WATERTON, Alta. – As wet, cool weather provided some relief to crews battling a wildfire in southwestern Alberta, a wildlife official said animals in and around Waterton Lakes National Park are well-adapted to survive the flames.
Parks Canada said Thursday that about six millimetres of rain fell over the Kenow fire overnight and it has not grown beyond an estimated 360 square kilometres.
But the agency cautioned the situation remains serious and it may once again become intense despite the rain. Some 500 people have been subject to evacuation orders in the area and Parks Canada said it could be weeks until the Waterton townsite re-opens.
Matt Besko, who is director of wildlife policy at Alberta Environment and Parks, said wildlife left in the park have evolved to be able to deal with natural wildfires.
Some individual critters may become trapped and die.
“But for the most part, species are fairly mobile,” he said. “Larger mammals will run, birds will fly.”
Birds probably fared well because the fire did not sweep through during nesting season and the young would have fledged by now. Amphibians may have been able to protect themselves by burrowing under the dirt.
But some species such as squirrels and porcupines are more vulnerable because they can’t run as fast.

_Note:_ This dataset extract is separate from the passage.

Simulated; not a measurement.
{"formula": "KBi2CuS4", "space_group": "Cmc2_1", "property": "point defect", "of": {"defect": "K vacancy"}, "method": {"name": "HSE06 supercell at one k-point, with the atoms held where r²SCAN left them after a search in PBEsol, and corrected for its size", "program": "VASP 6.6.1, with our DFT code for the band gap and the permittivities, and pydefect 0.10.1 for the correction", "known_error": "This sort of defect wasn't checked systematically, but donors' levels deeper than 0.1 eV were 0.3 eV from measured ones on average, and anion vacancies' 0.5 eV; it binds localised holes less deeply than our study in r²SCAN, by up to 2 eV in the widest gaps."}, "notes": ["The remaining notes are on the crystal's structure and ground state.", "The ground state's two gaps alone don't show whether spin–orbit coupling has inverted the bands.", "r²SCAN puts Cu's and Ag's filled d levels too high, so such a compound's gap is typically 0.6 to 1.1 eV too narrow, and can close.", "With spin–orbit coupling a gap in r²SCAN is usually too narrow, unless the bands are inverted, so it needn't be nearer the real one than the gap without."], "caution": "Some of these results are doubtful; see the notes after them.", "structure": {"cell": {"a": 4.022, "b": 13.821, "c": 14.33}, "sites": [["K", "4a", 0, 0.1112, 0], ["Bi", "4a", 0, 0.3493, 0.2098], ["Bi", "4a", 0, 0.3817, 0.827], ["Cu", "4a", 0, 0.1486, 0.5262], ["S", "4a", 0, 0.0158, 0.78], ["S", "4a", 0, 0.2546, 0.373], ["S", "4a", 0, 0.2671, 0.6431], ["S", "4a", 0, 0.4289, 0.0065]], "relaxed_in": "r²SCAN", "starting_structure": "a measured one from the Crystallography Open Database"}, "values": {"host_band_gap_eV": 1.5, "stable_charges": [0, -1], "further_charges_may_be_stable": true, "transition_levels": [{"charges": "0/-1", "above_valence_band_eV": null, "below_conduction_band_eV": null}]}, "ground_state": {"method": "r²SCAN", "program": "our DFT code", "energy_above_hull_meV_per_atom": 1, "magnetic_order": "none"}, "notes_on_the_results": {"notes": ["Charges from +1 to −1 were calculated, in a supercell of 80 atoms whose images lie 12.2 Å apart. There, at one mean-value k-point, away from Γ, VASP relaxed five defect structures with PBEsol, and then, with r²SCAN, the best at each charge that the defect held. A relaxation stops, often at its first step in the second functional, once it is predicted to gain under 4 meV more in the first or 8 meV in the second, and that gain is counted. One that runs out of steps may have up to 50 meV left. The size correction (after Kumagai and Oba) uses a static permittivity of 30 to over 200 by axis.", "VASP then ran HSE06 on two of the defect's structures and on the perfect cell, with the atoms held. Those are the states that were stable in r²SCAN or might become so, and the hybrid hasn't tested any other charge. The valence-band top is the perfect cell's highest level, moved by r²SCAN's step from its k-point to the true top, and the gap of 1.5 eV is HSE06's by our DFT code. These values leave out spin–orbit coupling, which narrows the ground state's gap by 0.58 eV.", "A carrier is widely spread in the hybrid. In so small a cell its exchange with itself and the size correction then make its level too deep, so that isn't settled. In our tests such acceptors came out 0.15 to 0.35 eV deeper than measured.", "As the Fermi level rises through the gap, the defect's charge goes from 0 to −1. (0/−1) isn't settled, and came out 0.22 eV above the valence-band top and 1.28 eV below the conduction-band bottom. No positive state was found to be stable in the gap (but no starting structure put a second hole into the first one's distortion).", "Counting from the valence-band top, the study from r²SCAN's energies, in the same gap, has (0/−1) at 0.19 eV. That study's energy at a charge of 0 isn't plain r²SCAN's, whose self-interaction tends to spread a carrier. The trapped hole's energy is taken from its orbital, as calculated in the same structure without that carrier.", "At a charge of −1, its 7 nearest S (at first 3.23 to 3.42 Å away) move by up to 0.3 Å outwards, and its 3 nearest Cu (at first 3.61 to 3.90 Å away) move by under 0.05 Å on average. At a charge of 0, with one unpaired electron and 38% of the atoms' spin on one Cu, its 7 nearest S (at first 3.23 to 3.42 Å away) move by up to 0.3 Å outwards, and its 3 nearest Cu (at first 3.61 to 3.90 Å away) move by under 0.05 Å on average.", "At a charge of 0 a carrier has a wide orbital, which in so small a cell gains up to 0.07 eV too much by exchange with itself, so it may be bound that much less."]}, "run_times": {"this_property": ["Our DFT code, r²SCAN single point (16 atoms, 24 k-points): 19 s on 4 vCPUs (AMD EPYC).", "Our DFT code, HSE06 single point (16 atoms, 40 k-points): 87 s on 32 vCPUs (AMD EPYC).", "Our DFT code, r²SCAN single point with band energies (16 atoms, 54 k-points, bands at 4 k-points): 24 s on 4 vCPUs (AMD EPYC).", "Our DFT code, r²SCAN DFPT Γ-point phonons, permittivity and Born charges with their ground state (16 atoms, 80 k-points, 363-point k-mesh for the density and further k-points of its own for the field's response): 12 s on one H100 GPU.", "Our DFT code, r²SCAN DFPT Γ-point phonons with their ground state (16 atoms, 240 k-points): 2.5 min on 16 vCPUs (AMD EPYC).", "pydefect, finite-size charge corrections, 14 runs: 2 to 4 s each on 4 vCPUs, summing to 37 s.", "Its runs, timed or not, include those on the perfect crystal, and the semilocal search for the defect's structures."]}}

The fire will transform the landscape in a way that will be beneficial to many animals in the long term, Besko said.
Some will have fresh leaves to munch on before too long.
“Many of our ungulates like deer, moose, elk, respond very favourably to recent fire activities because it does promote nutrient cycling as well as a flourish of new growth,” he said.
Some animals, such as woodland caribou — a species that lives further north in Alberta — need large tracts of uninterrupted old-growth habitat, so fires are a negative.
But Besko said it’s rare that a naturally occurring fire would root out any particular species from an area.
The Kenow fire spread across the B.C.-Alberta boundary into Waterton late last week and the townsite was evacuated.
As firefighters worked to keep the Kenow fire from spreading into the Waterton townsite on Monday night, a grass fire ignited near the gates at the northern portion of the park.
That fire spread through grassland outside the park’s boundaries, destroying some properties and prompting the evacuation of parts of Cardston County, the Municipal District of Pincher Creek and the Blood reserve, a First Nations community southwest of Lethbridge.
Those evacuation orders have all been lifted.
Parks Canada said it’s doing a detailed assessment of the damage to Waterton and people should not expect to return to the townsite any time soon.
“In the coming weeks, Parks Canada will inform the public once it has determined whether the entry of community and business owners within the park is safe,” it said.
“The high intensity of the fire has severely impacted the landscape within the park. As a result, many areas will remain unsafe.”
Oil and gas companies operating nearby have been taking precautions.
The Alberta Energy Regulator said as of Wednesday, Questfire Energy had shut down 10 natural gas wells, but the facility was not in danger.
It added that Shell Canada has shut in 24 wells and associated pipelines and has plans in place in the event it needs to shut its Waterton sour gas plant southwest of Pincher Creek.